# [WHAT TO WORK ON]
1) Answer these questions from the source passage below, marking your answers with the same letters.
(a) For Yoder, what is Christians' ultimate contribution in interfaith dialogue?
(b) As early as what year did Yoder advocate "migration" as a new way of mission and evangelism?
(c) In what numbers did Yoder suggest migrant missionaries should go?
2) What does the source passage name as "the content of the message" that enables dialogue? List every part of it.

# [SOURCE PASSAGE]

=== Section Start ===

The error of the Christendom mission was not that it tied itself
too closely to Jesus but that in actuality it denied him in its alliance
with imperialism and the use of violence. Thus, the corrective would be
"not to talk less about Jesus and more about religion, but the
contrary," that is, to radicalize "the particular relevance of
Jesus, enabling dialogue through the content of the message: the love of
the adversary, the dignity of the lowly, repentance, servanthood, the
renunciation of coercion." (27) For Yoder, Christians'
ultimate contribution in interfaith dialogue is to get out of the way so
that people of other faiths might see Jesus more clearly and concretely.
Prerequisite to interfaith dialogue is affirmation of "the
uncoercible dignity of the interlocutor as person and one's
solidarity ... with him as neighbor." (28) Furthermore, we must
accept the vulnerability of the gospel message in the sense that it must
remain noncoercive if it is to be valid. With such a posture, mission
and dialogue are not mutually exclusive alternatives; each finds its
validity only in relation to the other. This is because "respect
for the genuineness of dialogue demands in both directions that there be
no disavowal in principle of my witness becoming an open option for the
other." (29)
"As You Go": Migration and Mission
The major themes of Yoder's missiology are woven together most
integrally in his vision of "migration as mission." As early
as 1961 Yoder advocated "migration" as a new way of mission
and evangelism in the postcolonial era. (30) First, in order to know
another religion, Christians must go to reside where it is practiced so
as to learn its language and culture and to live and struggle through
the differences and the distance between systems. In going to a foreign
country as immigrants, missionaries would intend to be nationalized
rather than expecting eventually to return to their home countries.
Their own language and culture would not last more than one generation.
Second, people can learn to know who Jesus is only if disciples of
Jesus come to them. Yoder suggested that migrant missionaries should go
in numbers sufficient to create a functioning Christian fellowship,
"yet not so large [as] to create a self-sufficient cultural island
of their own." (31) A lone missionary or a small group of scattered
missionaries would not be able to form a visible community whose life
together and practices of reconciliation and service could be observed
by the surrounding society.

=== Section End ===

# [RECORD EXTRACTS]
=== Section Start ===

## GaInAsSb [P3m1]
PBEsol results
lattice parameter a: 4.293 Å
c-axis length: 7.134 Å
mass per unit volume: 5.559 g/cm^3
average nearest-neighbor distance ⟨d_NN⟩: 2.608 Å
separation of the closest pair of atoms: 2.577 Å

## Ba3HfTi2O9 [Pmm2], V substituting for Ti, 1 in 4
PBE results
lattice parameter a: 4.095 Å
lattice constant b: 12.14 Å
c-axis length: 4.193 Å
avg. dopant–NN distance (5 neighbors): 1.965 Å
ΔV_atom/V_atom: -0.314 %

## GeSiC2 [R3m], neutral Cu interstitial, 28-atom cell
PBEsol results
calculated E_LUMO − E_HOMO: 0.000 eV

## 3C-SiC [F-43m], (110) surface, 7.7 Å film, hydrogen-capped
WC results
E_vac − E_VBM: 5.08 eV

## Zn₂CdS₃ [I-4m2], (100) surface plane, thickness t = 3.9 Å
HSE06@PBE results
electron affinity: 3.34 eV

## SnGa₄Ba [P3m1], (11-20) surface plane, thickness t = 9.5 Å
PBEsol results
average nearest-neighbor distance ⟨d_NN⟩: 2.816 Å
slab thickness d between the centres of the outermost atoms: 7.595 Å
separation of the closest pair of atoms: 2.617 Å

## Na₂K₃Cl₅ [Immm]
PBEsol results
volume per atom: 27.0 Å3/atom

## WS2 [P63/mmc]
rSCAN results
calculated lowest direct bandgap: 1.941 eV
experiment: smallest direct gap = 2.0 eV (300 K, A exciton transition energy, exciton binding not added)

## Hg₂SSe [Cm], (010) surface plane, thickness t = 4.3 Å
PBEsol results
E_vac − E_VBM: 5.53 eV

## SnMg₂GeO₆ [R3], point defect Sb(Sn), 1 of 4 replaced
PBEsol results
calculated largest gap near E_F: 1.615 eV
calculated E_LUMO − E_HOMO: 0.000 eV

## Heusler LiAg2In [Fm-3m], (110) surface, 7.1 Å film
PET-OMat-S (machine-learned potential) results
remark: doubtful: the cell's symmetry or starting geometry may have kept it from a lower structure
surface energy per unit area: 0.67 J/m²

## Ca₃GeN [Pm-3m]
r2SCAN results
bulk modulus B_0: 61 GPa

## TiO2-II [Pbcn], (100) surface, 9.1 Å film
Buckingham (force field) results
surface energy per unit area: 2.42 J/m²
experiment: TiO2 (rutile, P42/mnm): mean surface energy = 2.2 J/m² (surface enthalpy)

## WSeTe [P-6m2], ε_biaxial = -0.5%, strain plane (0001)
rev-vdW-DF2 results
lattice parameter a: 3.398 Å
c-axis length: 13.64 Å

## ferroelectric orthorhombic HfO₂, (010) surface plane, thickness t = 10.0 Å
PBE results
remark: doubtful: it includes the strain energy of another functional's geometry
surface energy per unit area: 1.86 J/m²

## wurtzite H₄NF, (10-10) surface plane, thickness t = 3.8 Å
HSEsol results
electron affinity: 0.70 eV

## WTaS₄ [P-6m2], point defect La(Ta), 1 of 4 replaced
optB86b-vdW results
remark: doubtful: it includes the strain energy of another functional's geometry
substitutional energy: 2.11 eV

## SeS₃ [Cmc2₁]
PBE+D3(BJ) results
remark: doubtful: the cell and its end members may not have kept one structure
mixing enthalpy (reference states: Se and S, both in space group Pbam): 21.31 meV atom⁻¹

## SiO2 [Pna21], (010) surface, 14.3 Å film
BKS (force field) results
remark: doubtful
surface energy per unit area: 2.80 J/m²
experiment: SiO2 (amorphous): mean surface energy = 0.26 J/m² (296 K, total surface energy (enthalpy), heat of solution)

## AlN [F-43m], (110) surface plane, thickness t = 7.7 Å
PBEsol results
E_vac − E_VBM: 5.53 eV
experiment: AlN (P63mc): ionisation energy = 9.5 eV (air-exposed epitaxial film, unchanged after sputter and anneal, synchrotron ARUPS)

## InAgHf₄ [C2/m], (100) surface plane, thickness t = 17.5 Å
PBE results
surface energy per unit area: 2.64 J/m²

## NbS [P-6m2], (11-20) surface plane, thickness t = 4.9 Å
r2SCAN results
density of states N(E) averaged over approximately E_F ± 0.2 eV: 0.178 states/eV per atom

## In2AlNAs2 [Imm2], (100) surface, 5.8 Å film
SevenNet-0 (machine-learned potential) results
surface energy per unit area: 0.44 J/m²

## GeSiO₄ [Cmmm], (100) surface plane, thickness t = 15.3 Å
WC results
remark: doubtful: it includes the strain energy of another functional's geometry
surface energy per unit area: 1.36 J/m²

=== Section End ===

# [ANSWERS BY ITEM NUMBER]
1)
(a) To get out of the way so that people of other faiths might see Jesus more clearly and concretely.
(b) 1961.
(c) In numbers sufficient to create a functioning Christian fellowship, yet not so large as to create a self-sufficient cultural island of their own.

2)
- The love of the adversary
- The dignity of the lowly
- Repentance
- Servanthood
- The renunciation of coercion